Most modern professional telescopes are not Cassegrains at all, but use the Ritchey-Chretien design. This looks like a Cassegrain, but the mirrors are figured differently: both primary and secondary are hyperbolic rather than spherical. The Hubble Space Telescope is an example of a Ritchey-Chretien system. This provides better correction over a wider field of view, but the hyperbolic surfaces are hard to produce.

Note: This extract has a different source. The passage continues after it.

B incorporated on the Si sublattice complexed with Mg incorporated on the Si sublattice in α-quartz SiO2 [No. 154] (charge -2, spin 1/2, about C1 symmetry, nucleus: O with 1 B at 1.45 Å and 1 Si at 1.59 Å, 2.3 Å from the atom with the most spin) was studied in HSE06, where its isotropic ¹⁷O hyperfine coupling a equals -17.6 MHz, its axial ¹⁷O hyperfine coupling b (A∥ = a + 2b) equals -10.1 MHz, its quadrupole coupling eQVzz/h of ¹⁷O equals -5.81 MHz, its field-gradient asymmetry η equals 0.05, its net spin on the atom (in its Voronoi cell) equals 0.054 electrons and its net s spin on the atom (in its PAW sphere) equals 0.003 electrons.

W incorporated on the Hf sublattice in baddeleyite-type HfO2 (charge 0, spin 1, about C1 symmetry, nucleus: O with 1 W at 2.02 Å and 2 Hf at 2.06 to 2.15 Å, 2.02 Å from the atom with the most spin) was studied in PBEsol on HSE06 geometries, where its isotropic ¹⁷O hyperfine coupling a equals 0.51 MHz, its axial ¹⁷O hyperfine coupling b (A∥ = a + 2b) equals -2.18 MHz, its quadrupole coupling eQVzz/h of ¹⁷O equals -2.10 MHz and its net spin on the atom (in its Voronoi cell) equals 0.062 electrons.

First-principles data

With MS-B86bl, we obtain for CaIn3 in Fm-3m, cubic a formation energy of -0.2 eV per atom. With PBEsol, we obtain for C4HfSiTi2 in P3m1, trigonal (remark: without LO-TO splitting) a highest zone-center phonon of 805 cm⁻¹. With HSE06, we obtain for In6PSb5 in C222, orthorhombic (pressure: 0.5 GPa) a calculated band gap of 0.4 eV. Calculations on BaRh2B2 in I4/mmm with PBEsol+DMFT yield a calculated band gap of 0.0 eV. Calculations on Al4Ge2LaNi in R-3m, rhombohedral with vdW-DF-C09 yield a density of states within about 0.2 eV of the Fermi level of 0.233 states/eV per atom. With r2SCAN, we obtain for As5GaIn4 in Imm2, orthorhombic a formation energy of -0.4 eV per atom. Calculations on MgTaSb in P4/nmm with PBEsol yield a lowest optical phonon at the zone centre (negative if imaginary) of 42.63 cm⁻¹. Calculations on SrErAu2Ga2 in P-3m1 with PBEsol yield a magnetic moment of 0.4 μB per atom. With rev-vdW-DF2, we obtain for Pd2TaTi in P4mm, tetragonal a density of states within about 0.2 eV of the Fermi level of 0.478 states/eV per atom and a mean Fermi velocity of 4.084 10⁵ m/s. With r2SCAN, we obtain for LaScZn4 in P6/mmm, hexagonal a lattice constant a of 4.381 Å, a lattice constant c of 7.273 Å, a density of 6.117 g/cm³ and a mean distance to the nearest neighbour of 2.730 Å. With PBEsol, we obtain for Ni2P2Zr in P-3m1, trigonal a formation energy of -1.0 eV per atom. Calculations on AlVPd2 in P4/mmm with PBEsol yield an elastic constant C13 of 168.3 GPa, an elastic constant C33 of 252.0 GPa, an elastic constant C44 of 117.7 GPa, a Drude plasma energy (mean over directions) of 5.177 eV, a Drude plasma energy (in the basal plane) of 5.220 eV and a Drude plasma energy (along c) of 5.089 eV. Calculations on Sc2Br4ICl in Cm with LDA yield an electron effective mass of 1.04 electron masses. With r2SCAN, we obtain for TaTi2W3 in Cmmm, orthorhombic a formation energy of 0.1 eV per atom. With SCAN0, we obtain for In2MgO6Sn in R3, rhombohedral (uniaxial strain ε = +1% along [1-100]) a calculated smallest direct gap of 4.532 eV. With SOGGA, we obtain for TiRh in Cmmm a volume of 14 Å³ per atom. As measured, TiRh (P4/mmm) has a volume of 14.95 Å³/atom (diffraction).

A: The Wikipedia page is very informative:
http://en.wikipedia.org/wiki/Cassegrain_reflector
There are two major categories of Cassegrain designs: pure catoptric (mirrors-only) and catadioptric (mirrors and lenses).
Catoptric
Classic Cassegrain:
Parabolic primary mirror, hyperbolic secondary. Main advantage: it's very compact and short for its focal length. Used a lot in astrophoto.
Ritchey-Chretien:
Both primary and seconday are hyperbolic. Primarily used as an astrograph, because the star images are round, making it easier to determine the distance between two star centers. Difficult to make. Almost all of the huge professional telescopes these days are R-C.
Dall-Kirkham:
Elliptic primary, convex spherical secondary. Easier to make than R-C. Star images are not round.
Catadioptric
Schmidt–Cassegrain:
There's a glass corrector plate in front of the mirror, with a fancy shape, that corrects the aberrations of the mirror. The mirror is spherical. Used for astrophoto.
Maksutov–Cassegrain:
Spherical glass corrector meniscus. Spherical primary mirror. Spherical seconday, which is usually a silvered portion of the meniscus. Used for astrophoto.
Various other catadioptric systems using sub-aperture corrector lenses.